Friday, July 8, 2016

China's Sole DC Think Tank Probably Not A Front for Spies


It appears that the launch of China's only think tank in the Washington, DC has made less of a splash than many people had imagined.

Foreign Policy's Isaac Stone Fish has just written a piece entitled "Beijing Establishes a DC Think Tank, and No One Notices," which essentially says that the Institute for China-American Studies (ICAS) has not gained any traction among policy elites.

Here is more:
Despite its advocacy for Beijing’s controversial and important position in the disputed South China Sea, the Institute for China-American Studies (ICAS) — the only Chinese think tank based in Washington D.C. — has been unable to rise from obscurity. Google their initials and they come up on the third page, behind the Institute of Chartered Accountants of Scotland, the International Council of Air Shows, and the Inupiat Community of the Arctic Slope, a tribe in Alaska. It has all of 46 Twitter followers.
 While U.S. scholars respect some of executive director Hong Nong’s work on China’s claims in the disputed South China Sea — the focus of the think tank’s five-person staff — ICAS is almost entirely unknown outside a narrow band of China watchers in the U.S. think tank community. Even Patrick Ho, who runs the China Energy Fund, one of the only other Mainland Chinese think tanks active in the United States — the exact number is unknown, but estimates range from two to roughly a dozen — said he has never heard of ICAS. “I don’t know if they [even] have a reputation yet,” said the South China Sea scholar Bonnie Glaser. “They have been pretty low-profile.”
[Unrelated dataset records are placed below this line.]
Li2MgMnF6 (No. 146), Pt at the Li position (site 1 of 2), 1 out of 8 by WC (remark: doubtful: it includes the strain energy of another functional's geometry) → ΔE_sub 8.5 eV
SrWO4 (C2/c), V substituting for Sr, 1 in 4 by r2SCAN+rVV10 → ΔE_sub 4.6 eV
ordered In0.25Ga0.75S (No. 160), Zn at the Ga position (site 1 of 3), 1 out of 12 by r2SCAN+rVV10 (remark: doubtful: it includes the strain energy of another functional's geometry) → ΔE_sub 0.8 eV
rhombohedral BiAlO3 (R3c), Li substituting for Al, 1 in 8 by r2SCAN meta-GGA → ΔE_sub 6.1 eV
Cu3AsS4 (Pmn21), Co substituting for As, 1 in 4 by DFT-LDA (remark: doubtful: it includes the strain energy of another functional's geometry) → ΔE_sub -0.4 eV
MgGa2SnN4 (I-42m), In substituting for Sn, 1 in 4 by r2SCAN+D3(BJ) (remark: doubtful: it includes the strain energy of another functional's geometry) → ΔE_sub 1.8 eV
CuSn2GaO4 (No. 12), N at the O position (next to 1 Ga and 3 Sn), 1 out of 16 by r2SCAN meta-GGA → ΔE_sub 3.4 eV
Ba3SrTa2O9 (No. 164), Y at the Ta position, 1 out of 4 by DFT-LDA (remark: doubtful: it includes the strain energy of another functional's geometry) → ΔE_sub 5.1 eV
La4NiGa3 (No. 25), Y at the La position (9-fold site), 1 out of 16 by r2SCAN+SOC (remark: doubtful: it includes the strain energy of another functional's geometry) → ΔE_sub -0.1 eV
TiCr2 (Fd-3m), Ag substituting for Ti, 1 in 8 by OFR2 → ΔE_sub 2.3 eV
Ba4Ag2Ga (No. 166), Pb at the Ag position, 1 out of 8 by vdW-DF3-opt1 (remark: doubtful: it includes the strain energy of another functional's geometry) → ΔE_sub -0.7 eV
HfSnS2Se2 (No. 5), Cl at the S position (3-fold site), 1 out of 8 by GGA-PBEsol → ΔE_sub -0.9 eV
ScPt2Zn3 (No. 191), Hf at the Sc position, 1 out of 6 by r2SCAN meta-GGA → ΔE_sub 0.5 eV
weberite-type Ag2Te2O7, vanadium at the Te position (site 2 of 2), 1 out of 8 by TM (remark: doubtful: it includes the strain energy of another functional's geometry) → ΔE_sub -4.3 eV
Fe2NiP (No. 1), Mo at the Fe position (next to 7 Fe, 3 Ni and 4 P), 1 out of 16 by SevenNet-0 (machine-learned potential) → ΔE_sub 0.1 eV
Sn2STe (Pmc21), Se substituting for Te, 1 in 8 by MACE-MPA-0 (machine-learned potential) (remark: doubtful: it relaxed to a cell whose proportions differ from the given one's by over 8%) → ΔE_sub -0.4 eV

When monoclinic Cr4Ge3 (No. 12) is calculated with r²SCAN, the volume per atom is 15.9 Å³/atom.
When monoclinic InB (No. 12) is calculated with r²SCAN, the volume per atom is 17.5 Å³/atom.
Simulation summary

Task: estimate the DFT (r2SCAN) result for triclinic Ti7V(CO3)16 (01-1) (space group No. 2).
Answer: surface formation energy 0.79 J m-2

Task: estimate the the study of a defect (r2SCAN, against HSE06's band edges) result for Ge on the Sb site (Ge_{Sb}) in triclinic NbSb3O8 (space group No. 1).
Answer: defect formation energy E_f (EF at midgap, most favorable chemical potentials) 1.93 eV

Q: What does DFT (PBEsol) give for ThCu2Ge2 (space group I4/mmm)?
A: The magnetic moment is 0.00 Bohr magnetons per atom.

Task: estimate the r2SCAN+rVV10 result for tetragonal La3Si6N11 (space group No. 100).
Answer: bulk modulus K 164 GPa

Q: What does DFT (r2SCAN) give for orthorhombic TmRuSi (space group No. 62)?
A: The ρ_calc is 9.57 g/cm^3, the decomposition energy (negative if stable) is -30 meV per atom and the total DOS at the Fermi energy is 0.73 per eV per atom.

Q: What does DFT (r2SCAN) give for hexagonal Mg2InN (space group No. 194)?
A: The ρ_calc is 4.35 g/cm^3, the decomposition energy (negative if stable) is 53 meV per atom, the cohesion energy is 3.22 eV/atom and the total DOS at the Fermi energy is 0.24 per eV per atom.

Task: estimate the DFT (r2SCAN) result for tetragonal Fe2Co5Si (space group No. 123).
Answer: volume per atom 11.1 Å3/atom

Q: What does the study of doping limits (r2SCAN+rVV10, against HSE06's band edges) give for monoclinic Cu2CdGeTe3S (space group No. 8)?
A: The n-type doping limit (E_CBM − EF) is 0.32 eV, the lowest Fermi level attainable by p-type doping, referenced to the VBM is -0.14 eV and the lower of the n-type and p-type doping limits is -0.14 eV.

Task: estimate the the study of a defect (r2SCAN, against HSE06's band edges) result for interstitial Cd in Ge3Si (space group P-4m2).
Answer: defect formation energy E_f (EF at midgap, most favorable chemical potentials) 3.68 eV and energy to form the interstitial from its elemental reservoir at a mid-gap Fermi level 3.68 eV

Q: What does DFT (r2SCAN) give for tetragonal Zn2SnS4 (101) (space group No. 121)?
A: The surface formation energy is 0.37 J m-2.

Task: estimate the DFT (r2SCAN) result for orthorhombic CsTaB2O6 (space group No. 31).
Answer: volume per atom 14.6 Å3/atom
In the lab, it shows a volume of 14.41 Å³/atom (diffraction).

Q: What does r2SCAN+rVV10 give for orthorhombic AgMgInSe3 (space group No. 20)?
A: The bulk modulus K is 52 GPa.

The article goes on to ask why ICAS, which now has an office just a few blocks away from "Think Tank Row," appears to be unsuccessful in influencing US policymakers and China-hands.  Here is more on that:
[Bonnie] Glaser, a senior adviser for Asia at the think tank Center for Strategic and International Studies (CSIS), doesn’t think it’s because they are spies — a plausible explanation for a Chinese organization that gathers and disseminates information. “Obviously people will suspect that they’re playing some intelligence role. But they’re not very aggressive,” she said. Rather, most of those interviewed for this story — roughly a dozen academics, think tank staff, and China watchers, the kind of people who traffic in acronyms and appreciate the intricacies of relevancy in Washington — have concluded that the problem is ineffectiveness.
ICAS, in other words, is not doing what a think tank should do: convening major events with respected scholars and politicians, publishing influential research, and challenging and improving government policy. Scholars say that their papers rarely get circulated, and they have not held a major event since their opening conference. “I wouldn’t say it’s a sophisticated operation at this stage,” said a member of the D.C. China policy community, who asked to speak anonymously because she wasn’t authorized to speak to the media. Jim McGann, the founder of the Think Tanks and Civil Societies Program at the University of Pennsylvania, which publishes an influential ranking of think tanks around the world, said ICAS seems “underfunded and not very well focused.” 

The article explains that the idea of a "think tank" in China is much older than in the US, where the phenomenon is relatively recent.  "The ideas of research institutions advising the ruler of China stretches back at least to Hanlin Yuan, established in the 8th century," says the article.

It also notes the various differences between US and Chinese think tank, saying that while Chinese think tanks "prize a close connection to the government, they are thus saddled with the intellectual restraint of being unable to speak truth to power."  Here is more:
According to a November 2014 article in the Chinese Academy of Social Sciences (CASS) Newspaper, a publication affiliated with China’s best-known think tank, it is “advisable” for think tanks in China “to maintain strong linkages with the government.” On ICAS’s website, and in person, Hong describes her think tank as independent. And yet, that seems unlikely.

Lastly, on funding, the article says that ICAS has a relatively small amount:
ICAS sits under the lushly funded government research organization, the National Institute for South China Sea Studies (NISCSS), in the island province of Hainan. But for some reason, that largesse has not trickled down to ICAS. During a March interview, Hong estimated that ICAS’s budget is just $800,000 a year, a number several other think tankers privately said was very low. “Sometimes conferences can be very expensive,” Hong complained.

In response to the article, Ken Weinstein, President and CEO of the Hudson Institute (who has a picture of himself next to Prime Minister Shinzo Abe as his Twitter picture), said: "I thought PRC more sophisticated.  Beijing builds an invisible DC think tank.  Much cheaper to buy an existing one."

To be fair, every think tank needs time to grow.  After all, Brookings didn't become Brookings overnight.  Also, one can only expect so much from a think tank staffed with five people and an annual budget under $1 million.